→ BRIEF:
According to the article about clothing-optional days at Abbey House Gardens, how many members does British Naturism, the national nudist club, have?

→ PASSAGE FOR REVIEW:
----------

With flowers in bloom and the sun gently sparkling on the River Avon on a recent Sunday afternoon, Abbey House Gardens looked like nothing so much as the Garden of Eden — mostly because everyone there was naked.
The people stretched out on benches reading newspapers and doing Sudoku puzzles were naked. The people eating ice cream and fixing themselves cups of tea at the café stand were naked. The men and women admiring the koi pond and photographing the rose collection and making polite chit-chat with neighbors on the next picnic blanket over — all of them, starkers as the day they were born.
The clothing-optional days at Abbey House Gardens, a bucolic botanic garden surrounding a private home in this west England village, are a high point on the summer social calendar of Britain’s small but dedicated community of nudists (or naturists, as they’re called here).
The crowd was a cross section of British society: farmers, civil servants, teachers and engineers, all united by their shared preference for living life in the buff.
“We’re normal people,” says Judith Stinchcombe, chairman of British Naturism, the 9,500-strong national nudist club. “We just like doing everyday, normal things without clothes.”
Britain is no easy place for the naturist. The weather is so fickle that it’s hard most days to leave the house without a light jacket, let alone pants.
“One day it’s like this, tomorrow it could be winter. You learn to live with it,” said John Ablett, 60, as he and his wife Sue circled the herb garden, he in flip-flops, she in pink sandals and gold-rimmed glasses.
With temperatures in the 70s, this particular Sunday, the Abletts and others agreed, was pretty much a perfect day to be naked.
“It’s that breeze,” John said, stretching out his arms as a light summer wind rippled through the flowers.
There are a few practical concerns about spending a day disrobed, veterans said. You need sunscreen, and lots of it. Bug spray helps, too. So do a few small concessions to practicality and comfort, sported comfortably against bare flesh: baseball caps, Crocs sandals, athletic socks, fanny packs.
Ages ranged from families with young children to elderly people tooling around on motorized scooters. The crowd was mostly male, and it was one of the rare public venues with a line for the men’s restroom and none for the women’s.
For a “textile” — the naturist’s term for a person who prefers to stay dressed — the effect was of walking through a public park with a very particular type of X-ray vision.
Sunning themselves in the gardens were people of all shapes and sizes, a rainbow of nakedness very different from manicured, sculpted monotony of the nude bodies favored in the media.
Mo and Chris Thomas strolled the manicured hedgerows with cameras around their necks, sandals on their feet and nothing in between. The couple lives half the year in Spain and spends the other half traveling, mostly to nudist-friendly destinations.

----------

→ DATASET:
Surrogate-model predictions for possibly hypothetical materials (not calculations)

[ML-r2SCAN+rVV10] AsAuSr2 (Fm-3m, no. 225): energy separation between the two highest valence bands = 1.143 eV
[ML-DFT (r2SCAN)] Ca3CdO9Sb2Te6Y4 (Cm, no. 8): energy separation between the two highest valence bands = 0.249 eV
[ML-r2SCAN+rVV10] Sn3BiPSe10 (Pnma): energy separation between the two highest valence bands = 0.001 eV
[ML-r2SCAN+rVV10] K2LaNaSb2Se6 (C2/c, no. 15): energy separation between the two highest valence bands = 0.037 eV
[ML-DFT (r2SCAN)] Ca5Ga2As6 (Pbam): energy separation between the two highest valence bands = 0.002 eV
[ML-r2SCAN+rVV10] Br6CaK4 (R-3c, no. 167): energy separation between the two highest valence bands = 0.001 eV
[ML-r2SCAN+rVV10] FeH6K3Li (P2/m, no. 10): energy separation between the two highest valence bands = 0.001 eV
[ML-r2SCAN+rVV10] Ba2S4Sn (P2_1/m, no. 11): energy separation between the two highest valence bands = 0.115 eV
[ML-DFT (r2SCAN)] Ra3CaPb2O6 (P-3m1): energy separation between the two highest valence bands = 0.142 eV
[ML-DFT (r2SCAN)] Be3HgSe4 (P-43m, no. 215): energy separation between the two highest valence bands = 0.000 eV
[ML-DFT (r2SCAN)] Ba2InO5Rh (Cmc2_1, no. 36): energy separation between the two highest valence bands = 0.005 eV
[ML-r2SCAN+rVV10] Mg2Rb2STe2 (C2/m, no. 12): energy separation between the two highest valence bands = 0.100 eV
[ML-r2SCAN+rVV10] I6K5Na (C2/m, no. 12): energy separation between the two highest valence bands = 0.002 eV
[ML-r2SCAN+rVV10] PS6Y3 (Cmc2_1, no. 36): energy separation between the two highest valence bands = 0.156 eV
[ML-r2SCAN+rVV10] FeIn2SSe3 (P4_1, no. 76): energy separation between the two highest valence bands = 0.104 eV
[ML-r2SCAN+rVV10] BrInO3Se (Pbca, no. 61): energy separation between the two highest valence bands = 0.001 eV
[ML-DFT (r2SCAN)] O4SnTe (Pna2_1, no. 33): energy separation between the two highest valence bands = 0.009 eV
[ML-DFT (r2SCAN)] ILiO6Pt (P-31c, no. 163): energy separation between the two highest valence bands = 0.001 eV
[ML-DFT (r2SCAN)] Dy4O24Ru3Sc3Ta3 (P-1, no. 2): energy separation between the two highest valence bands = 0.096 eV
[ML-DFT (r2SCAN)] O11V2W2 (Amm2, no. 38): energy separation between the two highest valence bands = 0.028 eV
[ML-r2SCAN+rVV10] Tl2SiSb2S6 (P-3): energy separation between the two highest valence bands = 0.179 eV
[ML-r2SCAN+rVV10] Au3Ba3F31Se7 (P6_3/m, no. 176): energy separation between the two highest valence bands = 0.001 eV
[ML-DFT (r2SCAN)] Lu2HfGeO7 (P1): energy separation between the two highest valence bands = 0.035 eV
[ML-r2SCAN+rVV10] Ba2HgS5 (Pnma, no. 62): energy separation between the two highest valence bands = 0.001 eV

----------

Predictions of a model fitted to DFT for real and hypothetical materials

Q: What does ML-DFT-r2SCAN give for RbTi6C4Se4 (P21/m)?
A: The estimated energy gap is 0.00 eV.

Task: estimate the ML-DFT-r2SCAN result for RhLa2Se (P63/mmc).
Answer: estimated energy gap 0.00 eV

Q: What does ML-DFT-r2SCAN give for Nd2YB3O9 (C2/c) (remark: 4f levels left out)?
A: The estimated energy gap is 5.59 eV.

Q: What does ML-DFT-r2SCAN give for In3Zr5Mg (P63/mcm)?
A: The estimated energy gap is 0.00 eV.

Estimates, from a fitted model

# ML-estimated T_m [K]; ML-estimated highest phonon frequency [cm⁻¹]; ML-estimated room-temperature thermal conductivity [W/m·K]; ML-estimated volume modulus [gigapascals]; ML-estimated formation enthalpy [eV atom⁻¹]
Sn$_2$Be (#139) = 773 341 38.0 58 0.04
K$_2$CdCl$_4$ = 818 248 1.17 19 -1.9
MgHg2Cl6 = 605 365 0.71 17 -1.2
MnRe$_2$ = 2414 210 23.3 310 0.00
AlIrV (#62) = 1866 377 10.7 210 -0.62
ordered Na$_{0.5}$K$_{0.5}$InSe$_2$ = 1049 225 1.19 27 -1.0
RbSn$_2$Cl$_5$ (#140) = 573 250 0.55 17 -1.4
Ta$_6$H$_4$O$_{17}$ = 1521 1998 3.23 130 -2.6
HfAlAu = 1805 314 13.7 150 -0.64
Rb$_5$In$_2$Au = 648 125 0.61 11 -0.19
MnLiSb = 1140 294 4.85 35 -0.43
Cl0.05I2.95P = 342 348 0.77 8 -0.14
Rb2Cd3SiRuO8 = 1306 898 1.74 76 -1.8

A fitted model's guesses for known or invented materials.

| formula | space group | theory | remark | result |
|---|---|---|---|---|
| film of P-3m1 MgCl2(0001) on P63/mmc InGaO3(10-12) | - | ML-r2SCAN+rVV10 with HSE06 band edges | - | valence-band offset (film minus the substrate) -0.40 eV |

----------

→ RESULT:
9,500